**TASK INSTRUCTIONS**. In the listing that follows, count the lines that include "dimensions", and answer with the total alone.
*** Opening RECORDS FOR THIS TASK ***
W at the coincidence interface of Ru(0001) with β-Si3N4(0001), most stable site, one solute atom per 1.58 nm², matched at 25:3 surface cells, rotated by 30°, Si3N4 strained by 2.6% and 2.6% by r2SCAN (remark: an idealized interface, with no sites tried inside the Si3N4) => closest W-N separation at the solute atom 2.06 Å, closest W-Ru separation at the solute atom 2.63 Å, Bader charge of the tungsten solute 1.12 e, Hirshfeld magnetic moment of the W solute 0.00 μ_B, Voronoi cell volume of the W solute 14.4 Å^3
DFT (r2SCAN) run on Na₄MgGe₂Se₆ (#5) finished: zz component of the Mg electric-field-gradient tensor in its principal axis system = 0.20 ×10²¹ V/m², Mg-site field-gradient asymmetry parameter = 0.93, Mg NQCC (absolute value) = 0.983 MHz, highest pure quadrupole resonance frequency of magnesium = 0.263 MHz, zz component of the Ge electric-field-gradient tensor in its principal axis system = -5.68 ×10²¹ V/m², Ge-site field-gradient asymmetry parameter = 0.05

Simulation summary

## beta-ZrSi [Cmcm], (111) surface
DFT (PBE) results
work function: 4.1 eV

## ZnWO4 [I-4]
rev-vdW-DF2 results
volume: 24 Å³/atom
experiment: ZnWO4 (P2/c): volume 11.07 Å³/atom (293 K, diffraction)

## chalcopyrite AgInS2 [No. 122]
DFT (r2SCAN) results
density: 4.84 g/cm³
energy above competing phases: -31 meV/atom
cohesive energy: 3.37 eV/atom
experiment: density 5 g/cm³ (chalcopyrite, X-ray)

## Nd3YTi4O14 (neodymium yttrium titanium oxide) [No. 166]
DFT (r2SCAN) results
bulk modulus: 199 GPa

Calculated properties

Q: What does r2SCAN meta-GGA give for PNbO4 [#65] (remark: doubtful)?
A: The average DOS within approximately ±0.2 eV of the Fermi level is 0.051 states/eV per atom.

Task: estimate the r2SCAN meta-GGA result for BaAlGe [#187] ((0001) in-plane biaxial strain of +1.5%).
Answer: volume 29.0 Å³/atom

Task: estimate the HSEsol result for HfZr2GeO8 [#38].
Answer: calculated minimum vertical band gap 4.234 eV

Q: What does GGA-PBE give for ordered Sc0.75In0.25N [#12] (under uniaxial strain of +1.5% in the [001] direction)?
A: The volume is 12.0 Å³/atom.

Task: estimate the GGA-PBE result for GaAlN2 [P3m1] (P3m1 order with 17% unlike pairs).
Answer: volume 11.2 Å³/atom

Q: What does GGA-PBEsol give for BaMg2P2 [#164] ((0001) in-plane biaxial strain of +2.25%)?
A: The lattice parameter a is 4.439 angstrom, the unit-cell edge length c is 7.402 angstrom, the density ρ is 3.258 g/cm3, the mean nearest-neighbor separation is 2.742 angstrom, the min. Ba–1NN distance is 3.260 angstrom and the longest Ba bond length in the first coordination shell is 3.260 angstrom.
Experiment gives unstrained BaMg2P2 (P-3m1) a = 4.367 Å (powder, Guinier X-ray diffraction).

Q: What does DFT-LDA give for BaGe [#63]?
A: The average DOS within approximately ±0.2 eV of the Fermi level is 0.311 states/eV per atom, the G_Hill is 17.82 GPa and the aggregate Young's modulus Y (VRH) is 45.96 GPa.

Q: What does GGA-PBE give for ordered Hf0.25Zr0.75S2 [#121]?
A: The volume is 20.9 Å³/atom.

Task: estimate the rigid-ion Morse (force field) result for Sr3ZnO4 [#221].
Answer: volume 15.6 Å³/atom

Q: What does MACE-MPA-0 (machine-learned potential) give for CaCuO2 [#123] ((001) in-plane biaxial strain of +3.6%)?
A: The volume is 12.8 Å³/atom.

Q: What does r2SCAN meta-GGA give for B32 LiAl (remark: without LO-TO splitting)?
A: The highest optical phonon frequency at Γ is 364 cm-1.

Task: estimate the SevenNet-0 (machine-learned potential) result for ordered In0.75Al0.25P0.75As0.25 [#39] (under uniaxial strain of +1% in the [010] direction, other dimensions fixed).
Answer: E_strain 0.757 meV per atom and stress along the uniaxial loading direction (positive for tension) 0.934 GPa

Q: What does GGA-PBEsol give for ordered NbAs0.5P0.5 [#8] (under uniaxial strain of +2% in the [001] direction, other dimensions fixed)?
A: The mean nearest-neighbor separation is 2.554 angstrom, the min. As–1NN distance is 2.601 angstrom and the longest As bond length in the first coordination shell is 2.639 angstrom.

Q: What does PBE+D3(BJ) give for trigonal Te (remark: without LO-TO splitting)?
A: The highest optical phonon frequency at Γ is 127 cm-1.
As measured, Te (P3121) has a highest zone-centre phonon of 140 cm⁻¹ (trigonal, 300 K, Raman scattering).

Task: estimate the GGA-PBE result for Cu [#225] (under uniaxial strain of +1.6% in the [110] direction, other dimensions fixed).
Answer: average DOS within approximately ±0.2 eV of the Fermi level 0.300 states/eV per atom, mean Fermi velocity ⟨vF⟩ 10.88 10⁵ m/s, E_strain 2.034 meV per atom and stress along the uniaxial loading direction (positive for tension) 3.108 GPa

Q: What does GGA-PBEsol give for ZrGeSiO6 [#3]?
A: The volume is 18.3 Å³/atom.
*** Closing RECORDS FOR THIS TASK ***
**TASK ANSWER**. 3